Though sexual harassment laws have not been implemented in many Caribbean societies, it is critically important to enact such legislation that will protect the rights of all citizens. The nature of sexual harassment can take various forms including but not limited to physical and verbal abuse.
Additionally, sexual harassment can affect both males and female – however women are at a higher risk of becoming victims. Notwithstanding, in cases where the perpetrators are in positions of authority or leadership, effective legistations and interventions like resignation or impeachment should be enacted without prejudice to protect the rights of victims and their families – and to eliminate any further forms of victimization and harassment
In 2011, Don Mitchell JA (Ag) in The Case of Sexual Harassment, referenced Justice Desiree Bernard who stated that, “Sexual harassment in the workplace is a not too unfamiliar scenario in our region. While victims of sexual harassment can be male or female, women suffer disproportionately. Many young women are exploited and forced into sexual liaisons with their male employers to obtain or retain employment. Sexual favours are the “quid pro quo” for permanent job security or advancement. Overall, the key ingredient in sexual harassment is the authority which the harasser wields over the victim who is usually at a disadvantage owing to her fragile economic position, the current employment being in most cases her only means of livelihood. With this foremost in her mind a victim may be reluctant to confront her harasser or report any unwelcome advances.”
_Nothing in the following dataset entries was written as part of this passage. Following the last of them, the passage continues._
At the r2SCAN+U level, TlMn2O4 [C2/c] shows a 2p orbital population per O atom (occupied states) of 5.1 and a barycentre of the filled part of the O 2p band referenced to the Fermi energy of -4.25 eV.
According to r2SCAN meta-GGA, Mg2AuZn [Cmcm] has a 5d orbital population per Au atom (occupied states) of 9.8, a barycentre of the filled part of the Au 5d band referenced to the Fermi energy of -5.43 eV, a 3d orbital population per Zn atom (occupied states) of 10 and a barycentre of the filled part of the Zn 3d band referenced to the Fermi energy of -7.78 eV.
At the r2SCAN meta-GGA level, LaYMg2Ag4 [R-3m] shows a 4d orbital population per Ag atom (occupied states) of 9.8 and a barycentre of the filled part of the Ag 4d band referenced to the Fermi energy of -5.15 eV.
According to r2SCAN meta-GGA, ZrAsTe [Immm] has a 5s orbital population per Te atom (occupied states) of 1.8, a barycentre of the filled part of the Te 5s band referenced to the Fermi energy of -11.11 eV, a 5p orbital population per Te atom (occupied states) of 4.3 and a barycentre of the filled part of the Te 5p band referenced to the Fermi energy of -2.69 eV.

Calculated properties

We ran r2SCAN + spin-orbit coupling + Boltzmann transport with a constant mean free path on parkerite-type Ni₃Bi₂Se₂ (r2SCAN-relaxed structure, c < b < a) (remark: not checked against measurements) and found that its transverse orbital magnetoresistance ratio averaged over three axes for field times mean free path of 100 T nm is 1.3 %, its transverse orbital magnetoresistance ratio averaged over three axes for field times mean free path of 1000 T nm is 47 %, its three-axis-averaged longitudinal orbital magnetoresistance at Bλ = 100 T·nm is 0.64 % and its three-axis-averaged longitudinal orbital magnetoresistance at Bλ = 1000 T·nm is 18 %. When Lu₅Ir₃ (P6₃/mcm, no. 193) (r2SCAN lattice parameters and atomic positions) is calculated with r2SCAN + spin-orbit coupling + Boltzmann transport with a constant mean free path (remark: not checked against measurements), the transverse orbital magnetoresistance ratio averaged over three axes for field times mean free path of 100 T nm is 2.6 %, the transverse orbital magnetoresistance ratio averaged over three axes for field times mean free path of 1000 T nm is 68 %, the three-axis-averaged longitudinal orbital magnetoresistance at Bλ = 100 T·nm is 0.96 % and the three-axis-averaged longitudinal orbital magnetoresistance at Bλ = 1000 T·nm is 18 %.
Compound; Space group; Functional; Energy of formation [eV per atom]
BaAgSn; P4/nmm; SOGGA; -0.5
Sr2SI2; No. 166; vdW-DF3-opt2; -2.1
Calculated properties

BeHg₃Se₂Te₂ in No. 25 by PET-MAD-S 1.6 (machine-learned potential) → V/N 29.0 Å³/atom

Computed values

- Y4SnTe3(001) surface (space group I4/mmm, no. 139), top layer Y, then 2 Te: r2SCAN+rVV10 electron work function 2.94 eV
- CsAgO (space group I4/mmm, no. 139), F_O defect: HSE charge-state transition level (0/+) referenced to the VBM 1.92 eV, charge-state transition level (0/+) under the CBM 0.83 eV, charge-state transition level (−/0) referenced to the VBM 2.02 eV, charge-state transition level (−/0) under the CBM 0.72 eV
- Tb2Ni2Sn (space group P4/mbm), (110) surface, ending in half a plane of Sn over Tb: r²SCAN half the trace of the surface stress tensor (tensile positive) 1.0 N/m
- Sc4MgGa5 (space group P4/mmm, no. 123), V_Ga^{×} defect, 2h position, fractional coordinates 0.5, 0.5, 0.1, under gallium-rich conditions: r²SCAN energy of formation 0.84 eV
- RbV3O8(010) surface (space group P21/m, no. 11), top layer O (out of VO), then V (out of VO), O, O, RbVO2, O, O and VO: r²SCAN half the trace of the surface stress tensor (tensile positive) -0.4 N/m
- K2Mn3S4(001) surface (space group P2/c, no. 13), top layer half a plane of KMn, then S: r²SCAN atom-projected moment m of the Mn atoms closest to the surface 4.19 μB
- Ca2Zr3O8 (space group C2/m, no. 12), O_i defect, at the chemical potential limit most favorable to the defect: r2SCAN with HSE06 band edges formation energy (E_F = E_g/2) 2.04 eV
- orthorhombic CaTiO3 (space group Pnma, no. 62), O_i defect: r2SCAN with HSE06 band edges (remark: By its imaginary polar vibration the perfect crystal would distort at 0 K, and these numbers are for the undistorted form) zero-phonon energy for hole capture at a centre of charge -2 2.15 eV, d_FC (hole capture, initial charge state -2) 1.18 eV, mean phonon energy ħω for hole capture at q = -2 48 meV, lower bound to the Huang-Rhys S factor for hole capture at a centre in charge state -2 24.5, classical barrier height E_b for nonradiative h⁺ capture at q = -2 0.20 eV, PL band maximum ħω_max for radiative capture of a VBM hole in charge state -2 0.98 eV
- TaRu3 (space group P-6m2), dilute Te solute: r²SCAN (remark: it replaces Ta) solution energy referenced to the solute chemical potential at saturation 0.29 eV, volume change of the host lattice 2.4 Å³ per solute atom
- Cs3CdCl5(110) surface (space group I4/mcm, no. 140), top layer half a plane of Cs2Cl2, then CsCl2, from the bulk band edges: r2SCAN+rVV10 ionisation energy 6.26 eV
- Ga3O3(PO4) (space group R3m, no. 160), Al_Ga defect: r2SCAN with HSE06 band edges ZPL of the conduction-band-to-defect transition (initial charge state +1) 4.34 eV, reorganisation energy λ for electron capture by a centre of charge +1 1.47 eV, average phonon energy ⟨ħω⟩ for electron trapping at a defect of charge +1 61 meV, lower bound on the HR factor for electron capture at charge +1 24.1, classical energy barrier to non-radiative electron capture by the defect in charge state +1 1.39 eV, peak photon energy emitted if electron capture by the +1 charge state is radiative 2.87 eV
- BaSn(AsO4)2 (space group C2/m), (11-2) surface, ending in O over O and O, from the bulk band edges: r²SCAN ionisation energy 8.08 eV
trigonal LaLi3Sb2 (P-3m1, #164); r²SCAN; total magnetic moment per atom: 0.0 Bohr magnetons per atom
tetragonal H2Ru3Sc2Y2 (I4/mmm, #139); r²SCAN; volume per atom: 16 Å3/atom
ClSi–O–SiCl dimer structure (ε = −1%); r2SCAN ΔSCF with a full core hole; O 1s BE shift: -0.94 eV; Si 2p chemical shift for the left atom: 1.59 eV
LuHfCu4 (P4/mmm), interstitial H; r²SCAN; binding energy E_b of one inserted H atom: 0.32 eV; ΔV on adding one H atom: 1.5 Å³
Y5Pd2Tl (P4/mmm); r²SCAN (remark: the magnetic order is undecided); largest atomic magnetic moment: 0.33 μ_B; magnetization: 0.00 T; Fermi-level spin polarization magnitude: 0.0 %; energy of the lowest non-ferromagnetic order relative to the ferromagnetic state: 0.0 meV per magnetic atom
tetragonal BrHSr (P4/nmm, #129); r²SCAN; enthalpy of formation: -1.6 eV/atom
(110) Heusler GeNi2Zn surface; PET-MAD; transition-state energy for H2 dissociation (MLIP energies and geometries): -0.01 eV; machine learning force field (MLFF) energy of nondissociative H2 adsorption at MLFF-relaxed geometries: -0.11 eV; dissociative adsorption energy of H2 with fragments on neighboring sites, relaxed and evaluated with a machine-learned potential: -0.46 eV
(10-11) trigonal F2Mg surface (P-31m, #162); r²SCAN; IP: 8.9 eV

compound, case, method, remark, impurity-induced excess boundary resistance (resistance × area) [fΩ m²], specific resistance [fΩ m²], "⟨R⟩, average electron reflection probability [%]", Landauer–Büttiker conductance per unit area [×10¹⁵ S/m²]
Co at the Σ5 [001] symmetric tilt grain boundary with (310) boundary plane in fcc Rh, "on Rh sites, solute coverage 1.09 atoms/nm²", LDA + Landauer transport, the same calculation in r2SCAN missed its lab check on pure metals' clean boundaries; what a magnetic solute adds depends strongly on the functional; may not be converged, -0.008, 0.534, 55.7, 1.043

| crystal | space group | system | measured | functional | remark | γ_surf [J m⁻²] |
|---|---|---|---|---|---|---|
| VMoN2(11-20) surface | P-6m2 | 7.1 Å film | - | DFT-PBE | - | 2.49 |
| CdZnSSe | P3m1 | (11-20) surface, 4.0 Å film | - | DFT-PBEsol | - | 0.26 |
| ordered Ga0.25Al0.75P0.25As0.75(010) surface | Cm | 4.0 Å film | - | PBEsol+D3(BJ) | doubtful: it includes the strain energy of another functional's geometry | 0.92 |
| alpha-elemental tantalum(111) surface | - | 16.3 Å film | Ta (Im-3m): mean surface energy 2.5 J/m² (at the melting point) | EAM (force field) | - | 2.53 |
| TiMo3C2N2(11-20) surface | P-3m1 | 5.7 Å film | - | MACE-MPA-0 (machine-learned potential) | - | 2.15 |
| Hf2CN | P-3m1 | (10-10) surface, 10.9 Å film | - | DFT (LDA) | - | 2.97 |
| TiAlO3(11-20) surface | R3c | 9.8 Å film | - | MACE-MPA-0 (machine-learned potential) | - | 1.20 |
| Sc3In2GaN6(010) surface | C2/m | 4.8 Å film | - | DFT-PBEsol | - | 2.26 |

Browne adds that dealing with sexual harassment in the political environment should be given priority as both male and women candidates have the right to engage in political discourse without any form of sexism or gender discrimination, or indeed any other threats to their well-being. In the case of Mrs. Jeannine Compton and Mr. Ezekiel Joseph, it is important to note that neither candidate has used this opportunity to highlight sexual harassment as a serious form of gender discrimination in St. Lucia.
It is known that males and females are subjects of such violations and such an opportunity should be used to ensure sexual legislation that will protect both males and females. Though women have in the recent past received public support , very little has been done to educate and protect males from allegations that may harm their lives and reputations. To this date, male politicians have not seen the need to speak out on such matters that affect them or their professions. It is equally important to note that when sexual violation concerns are raised within the public space, our society including political parties must ensure that there are effective mechanisms/ intervention processes in place to address such gender rights matters.
We cannot assume that sexual harassment will simply disappear – this growing epidemic must be given immediate consideration. It is time that sexual harassment laws be enacted within our State laws – and not only by private sectors provide employees with limited in legal redresss when such violations occur.
At this stage, this troubling incident should not be used as political mileage as neither parties have updated the public on any pertinent laws to address sexual harassment. As a result, victims (males and females) are left to defend themselves through whatever medium that are available to them. Sadly, some are silenced by the
fears of the repercussions and consequences that are waged by unfounded gendered beliefs and cultural sexism.